Consumer profiling is a big part of big data analytics, and today consumer profiles will draw upon vast stores of personal information collected from a broad range of online and offline sources. The data sources at issue in this case were much simpler, but the lessons that can be learned remain important.

The respondent organization used aggregate geodemographic data, which it obtained from Statistics Canada, and which was sorted according to census dissemination areas. This data was not specific to particular identifiable individuals – the aggregated data was not meant to reveal personal information, but it did give a sense of, for example, distribution of income by geographic area (in this case, by postal code). The company then took name and address information from telephone directories so as to match the demographic data with the name and location information derived from the directories. Based on the geo-demographic data, assumptions were made about income, marital status, likely home-ownership, and so on. The company also added its own assumptions about religion, ethnicity and gender based upon the telephone directory information – essentially drawing inferences based upon the subscribers’ names.
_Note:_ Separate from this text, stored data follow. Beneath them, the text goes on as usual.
Relaxed structures: P-6m2 InSe(0001) on C2/c SrAl4O7(110)

6 cells of InSe(0001) on 2 of SrAl4O7(110), with [1-210] along [1-10]; the film is strained by +4.2% and −2.8% in the plane and −0.4% along its normal. The learned potential PET-MAD placed the film on the substrate, for up to three pairs of terminations. DFT then relaxed up to 6 Å on each side of the interface, with the rest of the substrate held and the rest of the film rigid, and the same atoms of each slab alone.

The interface (48 Al, 48 In, 84 O, 48 Se and 12 Sr atoms), relaxed in r2SCAN+rVV10:
240
Lattice="-1.8012 7.7044 0 -11.0682 0 0 0 0 67.2" pbc="T T F"
O -8.053 6.036 6.821
O -2.519 6.036 6.821
O -8.658 1.975 7.338
O -3.124 1.975 7.338
Al -12.146 5.313 7.271
Al -6.612 5.313 7.271
O -10.878 6.394 7.472
O -5.344 6.394 7.472
Sr -10.614 0.814 7.587
Sr -5.08 0.814 7.587
O -6.564 3.835 8.146
O -1.03 3.835 8.146
Al -9.27 6.119 8.085
Al -3.736 6.119 8.085
Al -8.206 3.027 8.569
Al -2.672 3.027 8.569
O -9.335 4.457 8.832
O -3.801 4.457 8.832
O -8.644 7.379 9.1
O -3.11 7.379 9.1
Al -10.879 3.785 9.499
Al -5.345 3.785 9.499
O -10.543 2.111 9.768
O -5.009 2.111 9.768
O -7.761 2.392 10.152
O -2.227 2.392 10.152
Al -7.399 0.696 10.376
Al -1.865 0.696 10.376
O -11.422 4.804 10.765
O -5.888 4.804 10.765
O -8.983 0.021 10.927
O -3.449 0.021 10.927
Al -10.166 1.314 11.269
Al -4.632 1.314 11.269
O -6.221 0.597 11.736
O -0.687 0.597 11.736
Al -10.877 6.133 11.728
Al -5.342 6.133 11.728
Sr -7.753 3.866 12.205
Sr -2.219 3.866 12.205
O -9.305 5.87 12.442
O -3.771 5.87 12.442
O -9.62 2.233 12.616
O -4.086 2.233 12.616
O -12.072 6.279 13.01
O -6.538 6.279 13.01
Al -8.112 7.034 13
Al -2.578 7.034 13
Al -10.161 2.703 14.19
Al -4.627 2.703 14.19
O -11.735 3.458 14.181
O -6.201 3.458 14.181
O -8.653 7.504 14.574
O -3.119 7.504 14.574
O -8.968 3.868 14.749
O -3.434 3.868 14.749
Sr -10.52 5.871 14.986
Sr -4.986 5.871 14.986
O -10.254 1.434 15.451
O -4.72 1.434 15.451
Al -7.394 3.62 15.462
Al -1.86 3.62 15.462
Al -6.309 0.718 15.925
Al -0.775 0.718 15.925
O -7.487 2.023 16.268
O -1.953 2.023 16.268
O -6.853 4.965 16.405
O -1.319 4.965 16.405
Al -9.076 1.347 16.797
Al -3.542 1.347 16.797
O -10.52 7.37 17.065
O -4.986 7.37 17.065
O -7.753 7.637 17.436
O -2.219 7.637 17.436
Al -7.395 5.956 17.703
Al -1.861 5.956 17.703
O -9.619 2.338 18.096
O -4.085 2.338 18.096
O -8.985 5.28 18.232
O -3.451 5.28 18.232
Al -10.162 6.585 18.575
Al -4.628 6.585 18.575
Al -9.078 3.683 19.038
Al -3.543 3.683 19.038
O -11.752 5.869 19.049
O -6.218 5.869 19.049
Sr -5.952 1.432 19.515
Sr -0.418 1.432 19.515
O -7.504 3.435 19.752
O -1.97 3.435 19.752
O -9.62 7.504 19.926
O -4.086 7.504 19.926
O -10.271 3.845 20.32
O -4.737 3.845 20.32
Al -11.845 4.6 20.31
Al -6.311 4.6 20.31
Al -8.36 0.269 21.5
Al -2.826 0.269 21.5
O -9.934 1.024 21.49
O -4.4 1.024 21.49
O -6.852 5.07 21.884
O -1.318 5.07 21.884
O -7.167 1.433 22.058
O -1.633 1.433 22.058
Sr -8.719 3.437 22.295
Sr -3.185 3.437 22.295
O -10.231 6.665 22.71
Al -11.129 1.18 22.779
Al -5.592 1.183 22.776
O -4.699 6.716 22.778
Al -11.819 5.984 23.216
Al -6.293 5.994 23.222
O -7.475 7.288 23.569
O -1.924 7.284 23.585
O -5.046 2.52 23.732
O -10.611 2.512 23.754
Al -9.066 6.598 24.073
Al -3.516 6.617 24.136
O -8.697 4.924 24.35
O -3.188 4.92 24.393
O -11.462 5.197 24.721
O -5.916 5.204 24.721
Al -11.137 3.525 25.043
Al -5.598 3.525 25.013
O -9.703 7.645 25.28
O -3.993 7.648 25.437
O -7.176 2.869 25.594
O -1.636 2.89 25.703
Al -8.301 4.271 25.932
Al -2.801 4.263 25.977
Al -7.263 1.199 26.276
O -9.915 3.49 26.376
O -4.436 3.475 26.42
Al -1.705 1.254 26.47
Sr -11.566 6.71 26.703
O -5.63 0.883 26.784
Sr -5.926 6.572 26.779
O -11.178 1.082 27.179
O -7.788 5.258 27.204
O -2.327 5.339 27.205
Al -4.5 2.006 27.361
Al -9.872 2.143 27.473
O -8.421 1.269 27.581
O -2.994 1.302 27.662
Se -2.363 4.184 29.698
Se -10.357 6.704 29.848
Se -1.431 0.229 29.922
Se -5.391 1.708 29.906
Se -9.631 2.91 29.946
Se -6.31 5.443 29.86
In -7.831 1.239 30.985
In -0.948 2.497 31.15
In -8.649 5.122 31.055
In -1.605 6.271 31.136
In -5.545 7.62 31.127
In -4.561 3.897 31.154
In -7.778 1.213 33.845
In -0.705 2.493 33.901
In -4.682 3.784 33.915
In -8.678 5.058 33.876
In -1.599 6.332 33.901
In -5.593 7.641 33.904
Se -1.46 0.302 35.136
Se -5.45 1.586 35.136
Se -9.439 2.87 35.136
Se -2.361 4.154 35.136
Se -6.35 5.438 35.136
Se -10.34 6.722 35.136
Se -7.791 1.189 38.256
Se -0.712 2.473 38.256
Se -4.702 3.757 38.256
Se -8.691 5.042 38.256
Se -1.613 6.326 38.256
Se -5.602 7.61 38.256
In -10.121 0.81 39.506
In -3.043 2.095 39.506
In -7.032 3.379 39.506
In -11.022 4.663 39.506
In -3.943 5.947 39.506
In -7.933 7.231 39.506
In -10.122 0.807 42.295
In -3.044 2.091 42.295
In -7.033 3.375 42.295
In -11.023 4.659 42.295
In -3.944 5.943 42.295
In -7.934 7.227 42.295
Se -7.793 1.187 43.545
Se -0.714 2.471 43.545
Se -4.704 3.755 43.545
Se -8.693 5.039 43.545
Se -1.615 6.323 43.545
Se -5.604 7.607 43.545
Se -1.458 0.305 46.665
Se -5.447 1.589 46.665
Se -9.437 2.873 46.665
Se -2.358 4.157 46.665
Se -6.348 5.441 46.665
Se -10.337 6.726 46.665
In -7.776 1.213 47.916
In -0.698 2.497 47.916
In -4.687 3.781 47.916
In -8.677 5.065 47.916
In -1.598 6.349 47.916
In -5.588 7.634 47.916
In -7.778 1.209 50.704
In -0.699 2.493 50.704
In -4.689 3.777 50.704
In -8.678 5.061 50.704
In -1.6 6.345 50.704
In -5.589 7.629 50.704
Se -1.46 0.302 51.955
Se -5.45 1.586 51.955
Se -9.439 2.87 51.955
Se -2.361 4.154 51.955
Se -6.35 5.438 51.955
Se -10.34 6.722 51.955
Se -7.791 1.189 55.075
Se -0.712 2.473 55.075
Se -4.702 3.757 55.075
Se -8.691 5.042 55.075
Se -1.613 6.326 55.075
Se -5.602 7.61 55.075
In -10.121 0.81 56.325
In -3.043 2.095 56.325
In -7.032 3.379 56.325
In -11.022 4.663 56.325
In -3.943 5.947 56.325
In -7.933 7.231 56.325
In -10.118 0.81 59.115
In -3.04 2.094 59.115
In -7.029 3.378 59.115
In -11.019 4.662 59.115
In -3.94 5.946 59.115
In -7.93 7.23 59.115
Se -7.789 1.189 60.367
Se -0.711 2.473 60.367
Se -4.7 3.757 60.367
Se -8.69 5.041 60.367
Se -1.611 6.325 60.367
Se -5.601 7.609 60.367

The strained slab of P-6m2 InSe(0001) alone (48 In and 48 Se atoms), relaxed in r2SCAN+rVV10:
96
Lattice="-1.8012 7.7044 0 -11.0682 0 0 0 0 44.8" pbc="T T F"
Se -1.452 0.299 7.138
Se -5.441 1.585 7.139
Se -9.433 2.87 7.139
Se -2.353 4.151 7.137
Se -6.345 5.436 7.138
Se -10.333 6.723 7.138
In -7.771 1.208 8.387
In -0.693 2.49 8.388
In -4.682 3.777 8.389
In -8.674 5.061 8.388
In -1.593 6.342 8.388
In -5.583 7.627 8.388
In -7.769 1.216 11.184
In -0.691 2.5 11.184
In -4.68 3.784 11.183
In -8.67 5.068 11.184
In -1.591 6.351 11.184
In -5.58 7.635 11.184
Se -1.452 0.306 12.433
Se -5.442 1.591 12.433
Se -9.431 2.875 12.433
Se -2.353 4.159 12.433
Se -6.342 5.443 12.433
Se -10.332 6.727 12.433
Se -7.783 1.194 15.553
Se -0.704 2.478 15.553
Se -4.694 3.762 15.553
Se -8.683 5.046 15.553
Se -1.605 6.33 15.553
Se -5.594 7.614 15.553
In -10.113 0.815 16.802
In -3.035 2.099 16.802
In -7.024 3.383 16.802
In -11.014 4.667 16.802
In -3.935 5.951 16.802
In -7.925 7.235 16.802
In -10.114 0.811 19.592
In -3.036 2.095 19.592
In -7.025 3.379 19.592
In -11.015 4.663 19.592
In -3.936 5.947 19.592
In -7.926 7.231 19.592
Se -7.784 1.191 20.841
Se -0.706 2.475 20.841
Se -4.695 3.759 20.841
Se -8.685 5.043 20.841
Se -1.606 6.327 20.841
Se -5.596 7.611 20.841
Se -1.45 0.31 23.962
Se -5.439 1.594 23.962
Se -9.429 2.878 23.962
Se -2.35 4.162 23.962
Se -6.34 5.446 23.962
Se -10.329 6.73 23.962
In -7.768 1.218 25.212
In -0.69 2.502 25.212
In -4.679 3.786 25.212
In -8.669 5.07 25.212
In -1.59 6.354 25.212
In -5.58 7.638 25.212
In -7.77 1.214 28.001
In -0.691 2.498 28.001
In -4.681 3.782 28.001
In -8.67 5.066 28.001
In -1.592 6.35 28.001
In -5.581 7.634 28.001
Se -1.452 0.306 29.252
Se -5.442 1.591 29.252
Se -9.431 2.875 29.252
Se -2.353 4.159 29.252
Se -6.342 5.443 29.252
Se -10.332 6.727 29.252
Se -7.783 1.194 32.372
Se -0.704 2.478 32.372
Se -4.694 3.762 32.372
Se -8.683 5.046 32.372
Se -1.605 6.33 32.372
Se -5.594 7.614 32.372
In -10.113 0.815 33.621
In -3.035 2.099 33.621
In -7.024 3.383 33.621
In -11.014 4.667 33.621
In -3.935 5.951 33.621
In -7.925 7.235 33.621
In -10.11 0.814 36.411
In -3.032 2.098 36.411
In -7.021 3.382 36.411
In -11.011 4.666 36.411
In -3.932 5.95 36.411
In -7.922 7.234 36.411
Se -7.781 1.193 37.663
Se -0.703 2.478 37.663
Se -4.692 3.762 37.663
Se -8.682 5.046 37.663
Se -1.603 6.33 37.663
Se -5.593 7.614 37.663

These assumptions were made according to ‘proprietary models’. Other proprietary models were used to infer whether the individuals lived in single or multi-family dwellings. The result was a set of profiles of named individuals with inferences drawn about their income, ethnicity and gender. CIPPIC’s complaint was that the respondent company was collecting, using and disclosing the personal information of Canadians without their consent.

The findings of the Assistant Privacy Commissioner (APC) are troubling for a number of reasons. She began by characterizing the telephone directory information as “publicly available personal information”. Under PIPEDA, information that falls into this category, as defined by the regulations, can be collected, used and disclosed without consent, so long as the collection, use and disclosure are for the purposes for which it was made public. Telephone directories fall within the Regulations Specifying Publicly Available Information. However, the respondent organization did more than simply resell directory information.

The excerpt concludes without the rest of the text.